The Power of Better Pricing




For almost every business, improving your prices will have a more dramatic impact on your profit than anything else. Better pricing drops directly to your profit line – new business drives turnover, not profit, and improving overheads has a much lesser impact. 

The McKinsey Global 1200 Pricing Study revealed that achieving a price rise of just 1% (other variables remaining constant) would increase profit by an average of 11%. But the actual percentage increase in profit can be much greater. 

Typical pricing issues?

Each organisation will have its own challenges, but there are some very common ones. Very often, you might be using a “cost plus” pricing approach – this means that when deciding your price you use the cost of production, plus a profit element. Combine these two and you have the price to charge. While it is important to know cost, the key element in price is value. This means what is it worth to your client or customer? Understanding value, and more importantly how you can increase value, is one of the foundations of better pricing. Here are some of the challenges that we work on with our clients in Europe and North America:

  • Clients are shopping around, getting several quotes, then playing you off against the lowest.
  • Do you understand how to have a detailed scoping meeting with a client, even where the work is unstructured and impossible to price in advance?
  • Procurement professionals are threatening to take you off the approved suppliers panel unless you agree to extra discounts or longer payment terms.
  • You are launching a new product but are not sure how to price it – will you end up asking too much or too little?
  • Market prices are dropping due to new, or desperate, competitors – clients just won’t pay what they were paying last year.
  • You find it awkward to talk about money. So clients are left in the dark about the total cost, or you give a low optimistic quote at the beginning.
  • Your costs are going up year on year, but you are facing clients who are always looking to get more for less. You are caught in the middle and profit is dropping.
  • If you are not sure what your client’s budget is, how do you make a sensible proposal, without risking being way too high, or too low?
  • What alternative pricing offers can you make that offer the opportunity to tie in the client longer term?
  • Do you end up with fixed prices, even when the scope of work is very vague?
  •  As you approach the end of a piece of work, you realise that you have gone way over the initial budget because there were numerous changes to the work scope.
  • At the sales end, you have people with monthly targets to achieve, and will readily agree to discounts or extra specs to close the sale, but at a lower profit.
  • Are you missing opportunities to earn extra profit because you don’t understand what the client would happily pay extra for?
  • Do you have a culture of over delivery, saying yes to clients when they want extra, but not talking to them about any extra charges in return?
  • Do you chase every opportunity rather than understanding which are the best opportunities for you, so you end up wasting time and money on no hopers?
  • Do you lack confidence in talking about money with your clients, avoiding this not just at the outset, but throughout your delivery to them?
  • How do you negotiate with big clients who are used to demanding and receiving substantial discounts? Can you hold the line?
  • Should you offer a low price to get a first piece of work from a client then look to change more, once they have seen how good you are?
  • Do you know how to have a “difficult conversation” with a long term existing client, where you really need to bring their prices up to date?

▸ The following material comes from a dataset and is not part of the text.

Computed values

Formula  Symmetry  System  Theory  Remark  Result
two-atom system of uncharged In and W in free space  -  energies in the center-of-mass system, collision at zero impact parameter, lowest state found  scalar-relativistic PBE0  not checked against measurements; lacks spin-orbit coupling, which matters here  distance of closest approach (at 1 eV) 2.170 Å; distance of closest approach (at 3 eV) 2.029 Å; distance of closest approach (at 10 eV) 1.794 Å; distance of closest approach (at 30 eV) 1.530 Å; distance of closest approach (at 100 eV) 1.237 Å
CH3OH(ads) → CH2OH(ads) + H(ads) on Al-terminated Al3Ti(110)  -  -  rev-vdW-DF2  -  C-H distance in the transition state (breaking bond) 1.51 Å; magnitude of the transition state's imaginary frequency (rigid slab) 1349 cm-1; net Bader charge on the adsorbate in the transition state -0.86 e; zero-point correction to the forward barrier -0.17 eV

How to improve prices...........

without losing sales

A typical Price Improvement Project has four stages.

In Phase One we start with a series of structured interviews with key personnel. People on the front line as well as those in finance, marketing and operations. The purpose is to fully understand the realities of pricing in your organisation – what are the challenges, what’s works and what doesn’t? We use this data to enter

Phase Two with a Learning Harvest. This document draws out the themes discovered in Phase One in order to identify priority actions that will have the strongest effect on profit and on client satisfaction. We use the Learning Harvest to uncover the key issues and agree the best solutions with you. This enables us to combine your deep knowledge of your business, your sector and your clients, with a pricing toolkit designed specifically for your organisation.

In Phase Three we develop Workshop and Training interventions so that your key people regain confidence in their pricing and learn the skills to enable them to discuss and agree prices with clients in ways that work for both of you.

Then Phase Four involves ongoing coaching support, giving you and your front line staff the opportunity to continue to learn, to share what’s working and to address new challenges. This execution phase is where “the rubber hits the road” and we ensure that we are available to give real time support whenever needed.